Being Human

The last few days have caused me to think harder than usual.  I have received both praise and push back related to my last post and, if I expected one and not the other, shame on me.  This weekend I spent a great deal of time helping decorate our house, watching my Tigers lose the SEC championship game, and preparing for the great privilege and responsibility of preaching to the congregation that meets at Union Hill Baptist Church.  To be honest, I began preparing the morning sermon looking for something to say about Ferguson.  Indeed, to see if God had something to say about Ferguson.  I'm sure He does but that is not where this week's message ended up.  From that message, the events in Ferguson, the video and grand jury proceedings in NYC, and the discussion of my last post, I have a few more thoughts that have risen to the top.

The main point of the Sunday morning sermon was that God said at least three things in coming to earth as the Baby Jesus ("Messages from the Manger" clever, right?) and He is still saying them today.  Those three things are, "I am with you," (Matt 1:18-23), "I understand you," (Hebrews 4:15-16), and "I love you this much." (Philippians 2:5-8)  I'll spare you the whole sermon but Jesus waded into our messy, painful, real world to rescue us.  As such, any who follow Him ought to be the first to wade into the messy, painful, real life of someone else.  Categorization hinders this.

As described by one of my friends while sharing my last post, I am a "white, middle class, conservative Baptist pastor."  I'm pretty sure he used those words in a friendly fashion.  All of them carry some useful information.  All of them can also carry some excuse to put people in a box and assume you know what they will think, say, or do in any variety of contexts.  In short they provide an opportunity to short-cut actually knowing someone.  Obviously, there are lots of words that carry that opportunity.  Black, White, Latino, Cop, NAACP, Protestor, Suspect just to name a few that have been thrown around in the last several months.  None of these labels are bad; they all carry useful information but they carry the opportunity for not knowing.

Are all black men aggressive towards cops?  Do all police officers treat black me unfairly?  Are all prosecutors biased toward the police officers they work with?  When the questions are asked like this, the answers are easy.  That's not the way prejudice usually works.  I get a little information about a situation or a person.  Maybe it's from a little bit of gossip, half a conversation that I overhear, or even the news.  It's easy to slide a little information inside my pre-made categories and end up with a faceless wall of "people."  I put people in quotes because that's the problem; they are not people anymore.  They are preachers, cops, lawyers, blacks, whatever.  They no longer have faces, or families, or personalities.  They are the group.  We know how "they" are.  That's how "they" always are.

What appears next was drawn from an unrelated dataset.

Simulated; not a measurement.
{"property": "migration barrier of a dopant or an impurity", "host": "Ge", "host_structure": "diamond-cubic", "guest": "Fe", "defect": "interstitial Fe", "charge": 0, "unpaired_electrons": 2, "choice_of_charge": "A rough first look in r²SCAN tried the charges +2, +1 and 0. This one was taken as the lowest of those over part of the gap. It needn't be the stable one at a given Fermi level.", "definition": "The highest point of the lowest path that was found on which the guest can travel without end in at least one direction, counted from the defect's lowest form (a form is a relaxed local minimum), at a fixed charge and spin. As for diffusion in equilibrium, the path needn't pass through that form, though a guest that starts there has to get out of it first. The guest may take a host atom's site while that atom stays beside it (within 3.3 Å for the lowest form, unless the path has a lower one, and about 4.7 Å on the way, or 0.3 Å more in the larger cell). It leaves out the energy to form the defect, and any trapping at others.", "method": "Plane-wave PAW DFT in our DFT code, on the host's r²SCAN lattice, with the supercell fixed and all atoms free. Forms were relaxed from many starts and joined by climbing-image elastic bands, in r²SCAN at 420 eV, in 64 sites with 2×2×2 k-points. The search then went on from its low forms and hops in 216 sites with one mean-value k-point. In all it took 50 relaxations and 16 bands in r²SCAN. r²SCAN's barrier is from single points on the deciding structures, at 520 eV with 2×2×2 k-points. HSE06's adds to each of those the change from r²SCAN to HSE06 in the 64-site cell, where both relaxed the forms and the bands. HSE06 had no search of its own. The number of unpaired electrons was held, and a path on which it changes could be lower. There is no zero-point, thermal, spin–orbit or added dispersion term.", "known_errors": "Against measured barriers of interstitials, r²SCAN missed 13 in covalent semiconductors, mostly silicon, by 0.11 eV on average (at worst 0.75 too low); 5 of H, Li and He in TiO₂, SnO₂ and In₂O₃ by 0.42 eV on average (at worst 1.15 too low); and 10 loosely measured ones, most in nitrides, by 0.43 eV on average (at worst 1.15 too low). HSE06 did about as well. None was of a halogen or in HfO₂, ZrO₂ or Al₂O₃, and a measured barrier can include trapping or be along a harder direction. The search can miss a lower form or path. A second one, with other random starts and twice the effort, moved 3 of 97 barriers by over 0.1 eV. VASP, on the same structures, came within 0.02 eV of 18 r²SCAN barriers of closed-shell defects in hosts with a gap, on average, and 0.11 at worst.", "doubts": ["Some of these results are doubtful; see the notes after them."], "migration_barrier_eV": {"r2SCAN": 0.27, "HSE06": null}, "r2SCAN_barrier_is_for_travel": "in all three dimensions", "why_null": {"HSE06": "In HSE06, at the saddle, electrons have spread into the host's conduction band, so the defect doesn't hold this charge there."}, "directions": {"about": "These are r²SCAN's as relaxed, and those by extent count from form A. Directions and planes are in the conventional cell, and stand for their equivalents, which together may span more dimensions than one path does. All but the lowest had a lighter search, and so are upper bounds.", "r2SCAN_barriers_by_extent_of_travel_eV": {"in all three dimensions": 0.35}}, "path": {"about": "Structures and energies here are r²SCAN's as relaxed, before the final single points, and energies count from form A. A letter stands for all of a form's copies by symmetry, and a hop may be taken either way. Up to five of the lowest forms are listed, with those on the path. Other atoms than those named may lie well off their sites. A hop's end can differ from its form's energy, since with few k-points the copies do, and since nearly alike structures count as one form.", "forms": {"A": {"r2SCAN_energy_eV": 0.0, "is": "Fe between the sites. Nearest to the guest are 4 Ge at 2.46 to 2.50 Å and 6 Ge at 2.85 to 2.88 Å."}, "B": {"r2SCAN_energy_eV": 0.14, "is": "Fe between the sites. Nearest to the guest are 6 Ge at 2.38 to 2.46 Å."}}, "hops": [{"hop": 1, "between": ["A", "B"], "largest_moves": "Fe by 1.2 Å", "r2SCAN_energies_along_it_eV": [0.0, 0.11, 0.35, 0.29, 0.25], "is_the_highest": true, "its_moments_or_occupations_change_on_the_way": true}], "a_sequence_of_hops_that_repeats": [1, 1], "at_the_highest_saddle": "Nearest to the guest are 6 Ge at 2.44 to 2.62 Å and 1 Ge at 3.03 Å."}, "r2SCAN_as_relaxed_by_sites_in_the_supercell_eV": {"64": 0.28, "216": 0.34, "64, for the larger cell's form and saddle": 0.28}, "structures": {"about": "The cells are the host's r²SCAN ones. The atoms are those within 4.5 Å of the guest, in Å from it, as r²SCAN relaxed them. The saddle needn't lie beside the lowest form.", "space_group": "Fd-3m (227)", "conventional_cell_ang": [[5.675, 0.0, 0.0], [0.0, 5.675, 0.0], [0.0, 0.0, 5.675]], "supercell_ang": [[0.0, -17.025, 0.0], [-17.025, 0.0, 0.0], [0.0, 0.0, -17.025]], "lowest_form": ["Fe 0.00 0.00 0.00", "Ge -1.42 1.42 -1.42", "Ge 1.44 1.41 1.45", "Ge 1.45 -1.45 -1.42", "Ge -1.42 -1.45 1.45", "Ge 0.01 -0.01 -2.85", "Ge 0.01 2.85 0.01", "Ge -2.86 -0.01 0.01", "Ge 2.87 -0.02 0.01", "Ge 0.01 -2.88 0.02", "Ge 0.01 -0.02 2.88"], "highest_saddle": ["Fe 0.00 0.00 0.00", "Ge 1.09 -1.10 -1.89", "Ge -1.89 -1.05 1.14", "Ge 1.05 1.89 1.14", "Ge 2.47 0.35 -0.34", "Ge -0.35 -2.48 -0.34", "Ge -0.39 0.39 2.56", "Ge -1.76 1.76 -1.71", "Ge -0.38 0.37 -3.22", "Ge -0.39 3.27 -0.32", "Ge -3.27 0.38 -0.32", "Ge 3.89 -1.05 1.10", "Ge 1.05 -3.89 1.10", "Ge 1.04 -1.05 3.94", "Ge 2.45 -2.45 2.51"]}, "notes_on_the_results": {"doubts": ["The search reached its limit of time before it had tried every likely hop, so a lower path is likelier than usual.", "By the program's test, r²SCAN's top is a crossing of two electronic states, and not a smooth saddle."]}, "warnings_in_any_run_including_those_set_aside": {"cutoff_below_recommended": "The cutoff of 420 eV is below the recommended 500 eV.", "changed_orbitals": "An atom's p, d or f electrons moved to other orbitals or atoms between two SCF runs.", "neb_electronic_states": "The barrier may be based on energies from two different electronic states.", "neb_end_point": "The first end point is at least 0.172 eV higher than another geometry on the same side of the energy maximum, so the barrier from this end point is underestimated.", "band_order_not_read": "Two electronic states cross at the path's highest point.", "gap_may_close": "The band gap may be spurious or overestimated because this calculation uses exact exchange with too few k-points."}, "run_times": ["a first look at one charge, with several r²SCAN relaxations side by side, in our DFT code (65 atoms): 1,962 s on 16 vCPUs (AMD EPYC).", "a stretch of the search, which is many r²SCAN relaxations and elastic bands, in our DFT code, 7 runs (65 to 217 atoms): 4,279 to 18,572 s each on 32 vCPUs (AMD EPYC, Intel Xeon).", "r²SCAN single point, in our DFT code, 4 runs (65 atoms): 50 to 151 s each on 16 vCPUs (AMD EPYC).", "r²SCAN single point, at the higher cutoff and on the finer mesh, in our DFT code, 3 runs (217 atoms): 749 to 838 s each on 32 vCPUs (AMD EPYC).", "relaxations in r²SCAN and then in HSE06, in our DFT code, 2 runs (65 atoms): 725 to 1,165 s each on 16 vCPUs (AMD EPYC).", "relaxations in r²SCAN and then in HSE06, in our DFT code (65 atoms): 688 s on 32 vCPUs (AMD EPYC).", "elastic bands in r²SCAN and then in HSE06, with their ends' relaxations, in our DFT code, 2 runs (65 atoms): 2,532 to 5,565 s each on 32 vCPUs (AMD EPYC, Intel Xeon).", "HSE06 single point, in our DFT code (65 atoms): 1,144 s on 16 vCPUs (AMD EPYC)."]}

Knowing is hard.  It is much easier to keep to myself and my like-minded friends and imagine how others think and feel (if they feel).  If I keep reminding myself that I am imagining, there wouldn't be anything too terrible about that.  The trouble is when imagining turns into assuming.  Assuming is not knowing.  Assumptions turn people into blocks and groups.  Personal interaction (usually listening more than talking) leads to knowing.  Knowing turns groups into individuals, people.  Humans have pain.  Humans cause pain.  It's all part of being human regardless of language, zip code, or color.  Knowing will lead to pain.  Those you know will hurt you.  You will hurt when others hurt people you know.  You will hurt when those you know hurt even when no one caused it and there's no one to blame.  It stinks.  Knowing, however, is the only thing that makes loving possible.  Without that there's nothing worth anything.

One final thought, I read an article last week about who we really know.  The author didn't use those words but, instead, talked about who we discuss important social issues with.  Think about the folks you discuss politics, faith, and social issues with in a meaningful way (not like we talk about the weather).  Do all those folks look like you?  I realized that those folks in my life are boringly similar.  They all look like me and most of them think like me.  I'm out to change that.  How about you?  Don't be surprised when it turns out to be difficult; knowing is hard.